Collect fraction at bp > 75-deg-C.
For both procedures:
Weigh product. Calculate %-yield. Save the sample.
The reaction of NaBr and 1-butanol plus HCl is very exothermic. It melted a great deal of ice.
The organic layer in the 1-bromobutane washing is always the lower of the two layers.
To avoid losing some of the product, do not rinse out the washing container between returning the product mixture to the separatory funnel, unless it is necessary.
For instance, when ready to wash with aqueous NaCl, and after just washing with 10 mL of water, don't rinse the residue of water and product out of the container before washing with NaCl in the same container.
The smoke from HCl can cause one to cough.
(Table 03)
| compound | % yield |
|---|---|
| 1-bromobutane | 19.96 |
| 2-chloro-2-methylbutane | 40.65 |
Consider the formal reaction: CH3CH2CH2CH2-OH + HBr to the product CH3CH2CH2CH2-Br + H2O.
There is a one to one molar correspondence between each of the compounds on the left side and the compound on the right side.
Therefore, of the ingredients used as input, the ingredient with the least moles will be the theoretical limit to the output of this reaction.
We had 11.1 g NaBr, or .107878 moles, because its molar mass is 102.894.
Of the other compound, we had 10 mL 1-butanol, or 8.095 g, because it has a density of 0.8653 g/mL. Therefore, we have .10921 moles of this, because its molar mass is 74.121.
Because .107878 is less than .10921, NaBr is the limiting component.
Because the reaction is one to one of product to the limiting reagent, or NaBr, we also have .107878 moles of theoretical yield of product.
Since the mass of the product is 137.018, we expect to have .107878 * 137.018 = 14.78 g of product.
The percent yield is the true weight of the product divided by the expected yield, multiplied by 100.
The same reasoning applies to the yield of the product of 2-chloro-2-methylbutane.
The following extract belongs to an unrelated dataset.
| compound | system | functional | remark | result |
|---|---|---|---|---|
| bare (110) face of InP | surface P atom (bonded to 3 In, and to F of the adsorbate; 0.4 Å below the adsorbate-free surface's top heavy atom) beside reacted F2 (split into F (on P) and F (on In)), at a coverage of 0.68/nm² | HSE06 ΔSCF on r²SCAN+rVV10 geometries | its lab check passed, but had no case like this; other products may be lower | core-level P 2p3/2 binding energy (from the vacuum level of the adsorbate-free surface, calibrated to one measured line) 135.35 eV; core-level P 2p3/2 binding-energy shift (relative to the substrate's own line) 2.01 eV |
| Ru(0001), with a quarter layer of O in hcp hollows (2×2) | P atom (in ClP; bonded to Cl, and to O and 2 Ru of the surface) of reacted PCl3 (split into ClP (on O and Ru) and 2 × Cl (on Ru)), coverage 0.99 per nm² | RPBE ΔSCF on r²SCAN+rVV10 geometries | its lab check passed, but had no case like this; other products may be lower | core-level P 2p3/2 binding energy (from the Fermi level, calibrated to one measured line) 130.43 eV |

In either experiment, it is important to let the organic and water layers fully separate, or else a greater amount of product is lost.
There are several significant things about the results of these two experiments.
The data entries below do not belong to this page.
[r²SCAN] amorphous InGaZnO4 of low density (4.75 g/cm³), O atom (bonded to 1 In, 2 Ga and 1 Zn; to 2 Ga and 1 Zn without the defect; 3.69 Å from the defect) at an O vacancy holding one H (charge -1; as H on metal; the missing O was bonded to 1 Ga and 3 Zn; nearest metals Ga at 1.7 Å, Zn at 1.8 Å, Zn at 2.1 Å, Ga at 3.7 Å and In at 3.7 Å) (remark: such values missed their lab check; a learned potential made the glass; it may ionize in a larger cell; metals trap two of the electrons, and in HSE06 such forms are almost never as stable as charge +1): quadrupole coupling C_Q of ¹⁷O = -3.48 MHz, field-gradient asymmetry η = 0.78
[r²SCAN with semicore states] a-In–Ga–Zn–O with cation ratio In:Ga:Zn = 2:2:1, O atom (bonded to 2 In, 1 Ga and 1 Zn at 1.86 to 2.33 Å), quenched, defect-free, sample ID 2 (remark: such values missed their lab check; a learned potential made the glass): quadrupole coupling C_Q of ¹⁷O = -2.72 MHz
[HSE06 on r²SCAN geometries] amorphous ternary oxide containing indium and gallium in a mole ratio of 1 to 1, O atom (bonded to 1 In and 2 Ga; 2.81 Å from the defect) at an O vacancy holding one H (charge -1; as H on metal; the missing O was bonded to 2 In and 1 Ga; nearest metals In at 1.8 Å, In at 2.1 Å, Ga at 2.1 Å, In at 3.7 Å and Ga at 3.7 Å) (remark: such values missed their lab check; a learned potential made the glass; metals trap two of the electrons, and in HSE06 such forms are almost never as stable as charge +1): quadrupole coupling C_Q of ¹⁷O = 5.93 MHz
[HSE06 on r²SCAN geometries] a-In–Ga–Zn–O with cation ratio In:Ga:Zn = 5:1:3, O atom (bonded to 3 In; 3.26 Å from the defect) at an O vacancy holding one H (charge +1; as H on metal; the missing O was bonded to 2 In, 1 Ga and 1 Zn; nearest metals In at 2.0 Å, In at 2.2 Å, Zn at 2.5 Å, Ga at 2.8 Å and Zn at 3.6 Å) (remark: such values missed their lab check; a learned potential made the glass; the structure isn't a minimum in HSE06): quadrupole coupling C_Q of ¹⁷O = 6.10 MHz
[HSE06 on r²SCAN geometries] a-In–Ga–Zn–O with cation ratio In:Ga:Zn = 3:1:1, O atom (bonded to 2 In and 2 Zn; 2.59 Å from the defect) at an O vacancy holding one H (charge +1; as H on metal; the missing O was bonded to 2 In and 1 Zn; nearest metals In at 1.8 Å, Zn at 1.9 Å, In at 2.1 Å, In at 3.3 Å and Zn at 3.4 Å) (remark: such values missed their lab check; a learned potential made the glass; includes a lasting rearrangement of the glass; the sign means little, as η is near 1): quadrupole coupling C_Q of ¹⁷O = 2.47 MHz
[r²SCAN] a-In–Ga–Zn–O with cation ratio In:Ga:Zn = 1:3:6, O atom (bonded to 2 Ga and 1 Zn; to 3 Ga and 1 Zn without the defect; 3.55 Å from the defect) at an O vacancy (charge +2; the missing O was bonded to 1 Ga and 2 Zn; nearest metals Ga at 1.8 Å, Zn at 2.6 Å, Zn at 3.0 Å, Zn at 3.3 Å and Zn at 3.5 Å) (remark: such values missed their lab check; a learned potential made the glass; includes a lasting rearrangement of the glass): quadrupole coupling C_Q of ¹⁷O = 3.21 MHz, field-gradient asymmetry η = 0.18
[r²SCAN] a-In–Ga–Zn–O with cation ratio In:Ga:Zn = 2:1:1, O atom (bonded to 2 In, 1 Ga and 1 Zn at 1.86 to 2.50 Å), quenched, defect-free, sample ID 7 (remark: such values missed their lab check; a learned potential made the glass; the sign means little, as η is near 1): quadrupole coupling C_Q of ¹⁷O = -3.32 MHz, field-gradient asymmetry η = 0.95
[r²SCAN with semicore states] a-In–Ga–Zn–O with cation ratio In:Ga:Zn = 4:1:1, O atom (bonded to 1 In, 1 Ga and 2 Zn at 1.89 to 2.24 Å), quenched, defect-free, sample ID 4 (remark: such values missed their lab check; a learned potential made the glass; the sign means little, as η is near 1): quadrupole coupling C_Q of ¹⁷O = -2.02 MHz
[r²SCAN] a-In–Ga–Zn–O with cation ratio In:Ga:Zn = 4:2:3, O atom (bonded to 1 In, 2 Ga and 1 Zn at 1.86 to 2.42 Å), quenched, defect-free, sample ID 3 (remark: such values missed their lab check; a learned potential made the glass): quadrupole coupling C_Q of ¹⁷O = -1.51 MHz, field-gradient asymmetry η = 0.86
[HSE06 on r²SCAN geometries] a-In2O3, O atom (bonded to 4 In at 2.14 to 2.28 Å), quenched, defect-free, sample ID 1 (remark: such values missed their lab check; a learned potential made the glass): quadrupole coupling C_Q of ¹⁷O = -1.71 MHz
[LAK on r²SCAN geometries] a-In–Ga–Zn–O with cation ratio In:Ga:Zn = 1:1:4, O atom (bonded to 4 Zn; to 1 In and 3 Zn without the defect; 3.55 Å from the defect) at an O vacancy holding one H (charge +1; as H on metal; the missing O was bonded to 4 Zn; nearest metals Zn at 2.0 Å, Zn at 2.0 Å, Zn at 2.0 Å, Zn at 3.0 Å and Zn at 3.4 Å) (remark: such values missed their lab check; a learned potential made the glass): quadrupole coupling C_Q of ¹⁷O = -1.50 MHz
[HSE06 on r²SCAN geometries] a-In–Ga–Zn–O with cation ratio In:Ga:Zn = 1:2:1, O atom (bonded to 2 In, 1 Ga and 1 Zn; 3.15 Å from the defect) at an O vacancy holding one H (charge -1; as H on metal; the missing O was bonded to 1 In, 1 Ga and 1 Zn; nearest metals Ga at 1.7 Å, In at 2.1 Å, Zn at 2.5 Å, Ga at 2.9 Å and Ga at 3.1 Å) (remark: such values missed their lab check; a learned potential made the glass; it may ionize in a larger cell; metals trap two of the electrons, and in HSE06 such forms are almost never as stable as charge +1): quadrupole coupling C_Q of ¹⁷O = -2.29 MHz
[LAK on r²SCAN geometries] amorphous ternary oxide containing indium and gallium in a mole ratio of 1 to 2, O atom (bonded to 1 In and 2 Ga; 3.08 Å from the defect) at an O vacancy holding one H (charge -1; as H on metal; the missing O was bonded to 2 In and 2 Ga; nearest metals Ga at 1.9 Å, Ga at 2.4 Å, In at 2.5 Å, In at 2.6 Å and In at 2.7 Å) (remark: such values missed their lab check; a learned potential made the glass; metals trap two of the electrons, and in HSE06 such forms are almost never as stable as charge +1): quadrupole coupling C_Q of ¹⁷O = 4.02 MHz
[HSE06 on r²SCAN geometries] amorphous ternary oxide containing indium and zinc in a mole ratio of 2 to 1, O atom (bonded to 4 In at 2.06 to 2.23 Å), quenched, defect-free, sample ID 1 (remark: such values missed their lab check; a learned potential made the glass): quadrupole coupling C_Q of ¹⁷O = -2.44 MHz
[LAK on r²SCAN geometries] a-In–Ga–Zn–O with cation ratio In:Ga:Zn = 3:1:2, O atom (bonded to 4 In; 3.05 Å from the defect) at interstitial H (charge -1; as a hydroxyl; nearest metals In at 2.3 Å, In at 2.4 Å, In at 2.4 Å, In at 2.8 Å and In at 2.9 Å) (remark: such values missed their lab check; a learned potential made the glass; it may ionize in a larger cell; metals trap two of the electrons, and in HSE06 such forms are almost never as stable as charge +1): quadrupole coupling C_Q of ¹⁷O = 1.73 MHz
[r²SCAN] amorphous ternary oxide containing indium and gallium in a mole ratio of 1 to 5, O atom (bonded to 1 In and 2 Ga; 2.56 Å from the defect) at an O vacancy holding one H (charge +1; as H on metal; the missing O was bonded to 1 In and 3 Ga; nearest metals Ga at 2.0 Å, In at 2.3 Å, Ga at 2.4 Å, Ga at 2.9 Å and In at 3.6 Å) (remark: such values missed their lab check; a learned potential made the glass): quadrupole coupling C_Q of ¹⁷O = 5.17 MHz, field-gradient asymmetry η = 0.21
[r²SCAN] amorphous Ga2O3, O atom (bonded to 3 Ga at 1.83 to 1.98 Å) (the lower in coupling of 2 such), defect-free, quenched sample 1 (remark: such values missed their lab check; a learned potential made the glass): quadrupole coupling C_Q of ¹⁷O = 5.49 MHz, field-gradient asymmetry η = 0.24
[HSE06 on r²SCAN geometries] amorphous In-Zn oxide (In:Zn = 5:1), O atom (bonded to 2 In and 2 Zn; 3.62 Å from the defect) at interstitial H (charge +1; as a hydroxyl; nearest metals In at 2.4 Å, Zn at 2.5 Å, In at 2.6 Å, Zn at 2.9 Å and In at 3.2 Å) (remark: such values missed their lab check; a learned potential made the glass): quadrupole coupling C_Q of ¹⁷O = 1.25 MHz
[r²SCAN] amorphous Ga-Zn oxide (Ga:Zn = 2:1), O atom (bonded to 2 Ga and 1 Zn; 2.62 Å from the defect) at an O vacancy (charge 0; the missing O was bonded to 3 Ga; nearest metals Ga at 1.6 Å, Ga at 1.7 Å, Ga at 2.4 Å, Ga at 2.8 Å and Zn at 3.1 Å) (remark: such values missed their lab check; a learned potential made the glass; includes a lasting rearrangement of the glass): quadrupole coupling C_Q of ¹⁷O = 5.23 MHz, field-gradient asymmetry η = 0.32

Most importantly, we were successful in understanding the two types of reactions, and the differences between them.
We also have to think about how to be more efficient in making product, and what produces low yields versus what produces high yields, as well as what saves time in laboratory.
With small quantities of reaction material it is hard to generate good yield.
A lot of the product is lost through repeated transfers between containers.
Funnels also cause product loss.
Higher product yields also are caused by careful planning of which containers are used. Containers with excess volume increase the amount of wasted product.
Probably the large difference in percent yield (19.96 to 40.65) is due to not enough care being taken in separating the layers and washing at each step of production of 1-bromobutane. The container should be capped and mixed thoroughly, and the separation to be complete before separating. Also, minimal product should be discarded along with the inorganic layer of the separation.
1. Gilbert JC, Martin SF. Experimental Organic Chemistry. 2002. 3rd Edition. p425-443.